EXERCISE REQUIREMENTS
Please give a word-for-word repeat of the line containing "2b) [MHz] |" and all lines that come after it in the entries below, ending at the last line.

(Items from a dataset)
....
According to r2SCAN+rVV10, the (001) surface of orthorhombic GeS (Pnma) (ending in S over Ge, from the bulk band edges) has an ionization potential of 5.6 eV. When GeS (orthorhombic (GeS-type, Pnma)) is measured, the ionisation energy is 5.7 eV (photoemission).

At the HSE06 level, the (010) face of Mn2SnS4 (Cmmm) (SnS2 termination above Mn2S2, from the bulk band edges) shows an ionization potential of 6.1 eV.

According to r²SCAN, the (100) face of KAuS5 (Ibam) (4 S termination above S, from the bulk band edges) has an ionization potential of 5.9 eV.

At the HSE06 level, the (01-1) face of In2SiS3 (P-1) (In termination above InS, from the bulk band edges) shows an ionization potential of 4.9 eV.

At the r2SCAN+U level, the (110) face of SrCo(AsO4)(OH) (P2_12_12_1) (O termination above O, Sr and AsO2, from the bulk band edges) shows an ionization potential of 6.3 eV.

At the r²SCAN level, the (100) surface of NaBC4O8 (Cmcm) (ending in O over O and C, from the bulk band edges) shows an ionization potential of 8.0 eV.

According to HSE06, the (10-11) face of Sr4HfO6 (R-3c) (Sr termination above O, from the bulk band edges) has an ionization potential of 5.1 eV.

At the HSE06 level, the (211) face of YWB4 (Pbam) (YWB4 termination above YWB4, from the bulk band edges) shows an ionization potential of 4.4 eV.

At the r²SCAN level, the (101) face of AgMg2InS4 (I-42m) (half a plane of Ag termination above S, from the bulk band edges) shows an ionization potential of 6.3 eV.

At the r²SCAN level, the (110) face of chalcopyrite zinc silicon arsenide (I-42d) (ZnSiAs2 termination above ZnSiAs2, from the bulk band edges) shows an ionization potential of 5.2 eV.

At the r²SCAN level, the (110) surface of wurtzite-stannite Cu2HgGeS4 (Pmn21) (ending in HgS over CuS, from the bulk band edges) shows an ionization potential of 4.9 eV.

According to r2SCAN+rVV10, the (001) face of anti-Ruddlesden-Popper Ca4Sb2O (Ca termination above Sb, from the bulk band edges) has an ionization potential of 4.0 eV.

At the HSE06 level, the (0001) surface of LiMg2RuH7 (P63/mmc) (ending in 3 H over Mg, from the bulk band edges) shows an ionization potential of 6.3 eV.

According to r²SCAN, the (010) surface of Cu2ZnSiS4 (Pc) (ending in CuZnS2 over SiS, from the bulk band edges) has an ionization potential of 5.4 eV.

According to r2SCAN+rVV10, the (010) face of ordered AgTe0.5Se0.5S (Cc) (S termination above Ag, from the bulk band edges) has an ionization potential of 5.9 eV.

At the HSE06 level, the (10-1) face of Ca2ScRuO6 (P2_1/c) (O termination above O and O, from the bulk band edges) shows an ionization potential of 6.4 eV.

Computed values

GLLB-SC gives SrZnO2 (strontium zinc oxide) (space group P3m1, trigonal) (pressure: 0.5 GPa) a me* of 0.35 m₀.
PBE+rVV10L predicts that rocksalt zirconium nitride (remark: without LO-TO splitting) has a top zone-centre optical mode of 486 cm^-1.
PET-OMat-S (machine-learned potential) gives RuNiAl4 (space group I4/mmm, tetragonal) (-0.5% equibiaxial strain in (001)) a volume of 16.0 Å^3/atom.
HSEsol predicts that Si3P4 (space group P31c) has a calculated electronic band gap of 1.31 eV.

Calculated properties

[HSE06+D3(BJ)] monoclinic S2 Se8 Sn4 Zr1 (Cm), two-dimensional structure, 2-layer-thick film: theoretical band gap = 0.93 eV
[r2SCAN+rVV10] tetragonal Mn1 Se4 Si1 Tl2 (I4̄2m) (remark: not the ground state): largest single-site spin moment (m_max) = 4.457 μ_B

{"compound": "rhombohedral Al2Li3 (0001)", "space_group": "R-3m, #166", "system": "14.1 Å film", "method": "PBE", "electronic DOS in a window of about ±0.2 eV centered on the Fermi energy [states/eV per atom]": 0.471}
{"compound": "HfSnO4", "space_group": "P-421m", "system": "(100) surface, 9.7 Å film", "method": "r2SCAN", "VBM depth below vacuum [eV]": 8.22}
{"compound": "PbGe", "space_group": "F-43m", "system": "neutral Pb vacancy, 32-atom cell", "method": "RPBE", "remark": "doubtful", "electronic DOS in a window of about ±0.4 eV centered on the Fermi energy [states/eV per atom]": 0.410}
{"compound": "monoclinic HfSe2 (hafnium diselenide)", "space_group": "P2_1/c, #14", "system": "(001) slab, 16.2 Å film", "method": "PBEsol", "electron affinity [eV]": 4.53}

Crystal & Space group & System & Theory & Hole mobility μh (full matrix elements) [cm²/(V s)] \\
\hline
ZnBe3Se4 & P-43m & carriers: holes & full matrix elements in PBEsol, on HSE06's bands & 120 \\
YAg6O8Cl [Fm-3m, #225] was studied in r2SCAN meta-GGA, where its C_abs/V of a small sphere in water (400–700 nm) equals 17 μm²/μm³ and its C_abs/V of a small sphere in water (700–1350 nm) equals 12 μm²/μm³.
ZnMnWO6 [P42nm, #102] was studied in r2SCAN+U, where its antiferromagnetic transition temperature equals 37 K, its T_ord (mean field) equals 48 K, its Weiss temperature θW equals 8.6 K, its magnon band width equals 11 meV and its highest magnon speed equals 2.5 km s⁻¹.
Within r2SCAN+rVV10, CsBiBeCl6 [P3] is found to have an effective mass of electrons of 2.30 m_e.
Within HSE06 hybrid DFT, Mn3SiO4F2 [Pnma, #62] is found to have a calculated band gap of 4.06 eV.
ZrNi4Rh [F-43m, #216] was studied in r2SCAN meta-GGA, where its net magnetic moment μ equals 0.33 μB per atom.
Within r2SCAN meta-GGA, YRh4B4 [P42/nmc, #137] is found to have a resistivity–mean free path product along the worst axis of 17.2 ×10⁻¹⁶ Ω m².
Within r2SCAN meta-GGA, TaVPdAu [P4mm, #99] is found to have a net magnetic moment μ of 0.00 μB per atom.
Within r2SCAN with spin–orbit coupling, Pb4Zr2Sb2O13 [Imm2, #44] is found to have a hole-band spin splitting of 6 meV, a valence-band linear Rashba/Dresselhaus spin-splitting coefficient of 0.16 eV Å and a spin splitting of the conduction band of 0.00 meV.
Computed values

We ran r2SCAN+rVV10 on Rb(HNO$_3$)$_3$(NO$_3$) (P6$_3$) and found that its calculated band-gap energy is 3.94 eV.

We ran r2SCAN meta-GGA on Ta$_3$Ni$_5$Sb$_5$ (C2) and found that its D$_{calc}$ is 9.46 g/cm3, its E$_{hull}$ (compound itself excluded from the hull) is -60 meV atom⁻¹ and its cohesive energy is 4.92 eV/atom.

When Zn$_{20}$W$_6$ON$_{24}$Te (P3) is calculated with r2SCAN meta-GGA, the D$_{calc}$ is 7.34 g/cm3, the E$_{hull}$ (compound itself excluded from the hull) is 45 meV atom⁻¹ and the cohesive energy is 4.22 eV/atom.

We ran r2SCAN meta-GGA on Al3Mo8N16 (P63/mmc) and found that its net magnetic moment μ is 0.00 μB per atom.

We ran r2SCAN+U on LiCo$_{34}$BO$_{36}$ (Pm) and found that its bulk modulus B$_0$ is 141 GPa.

When ScAl (I-4m2) is calculated with DFT (PBEsol) (remark: the magnetic order is undecided), the highest magnetic moment on any atom is 0.34 μB, the saturation magnetisation μ_0M_s is 0.00 T, the magnitude of the spin polarisation P at the Fermi energy is 0.00 % and the energy by which FM order is favored over the best competing order is -2 meV per magnetic atom.

We ran r2SCAN meta-GGA on KLiSi$_{10}$O$_{21}$ (P2/c) and found that its enthalpy of formation is -2.92 eV/atom.

We ran HSE06 hybrid DFT on Sr$_{10}$PbBi$_4$HfO$_{24}$ (P$\bar{1}$) and found that its calculated band-gap energy is 2.35 eV.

DFT results

| Compound | Space group | Case | Theory | Remark | ⁹¹Zr anisotropic hyperfine coupling constant b (A∥ = a + 2b) [MHz] |
|---|---|---|---|---|---|
| m-zirconium dioxide | - | N-on-O substitution, charge 0, spin 1/2, on the O site with 3 Zr at a mean 2.09 Å, about C1 symmetry, nucleus: Zr with 6 O at 2.04 to 2.27 Å and 1 N at 2.20 Å, 2.2 Å from the atom with the most spin | DFT-HSE06 | this charge is never the stable one; the isotropic part lacks core polarization | 0.56 |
....
RESULT
| Compound | Space group | Case | Theory | Remark | ⁹¹Zr anisotropic hyperfine coupling constant b (A∥ = a + 2b) [MHz] |
|---|---|---|---|---|---|
| m-zirconium dioxide | - | N-on-O substitution, charge 0, spin 1/2, on the O site with 3 Zr at a mean 2.09 Å, about C1 symmetry, nucleus: Zr with 6 O at 2.04 to 2.27 Å and 1 N at 2.20 Å, 2.2 Å from the atom with the most spin | DFT-HSE06 | this charge is never the stable one; the isotropic part lacks core polarization | 0.56 |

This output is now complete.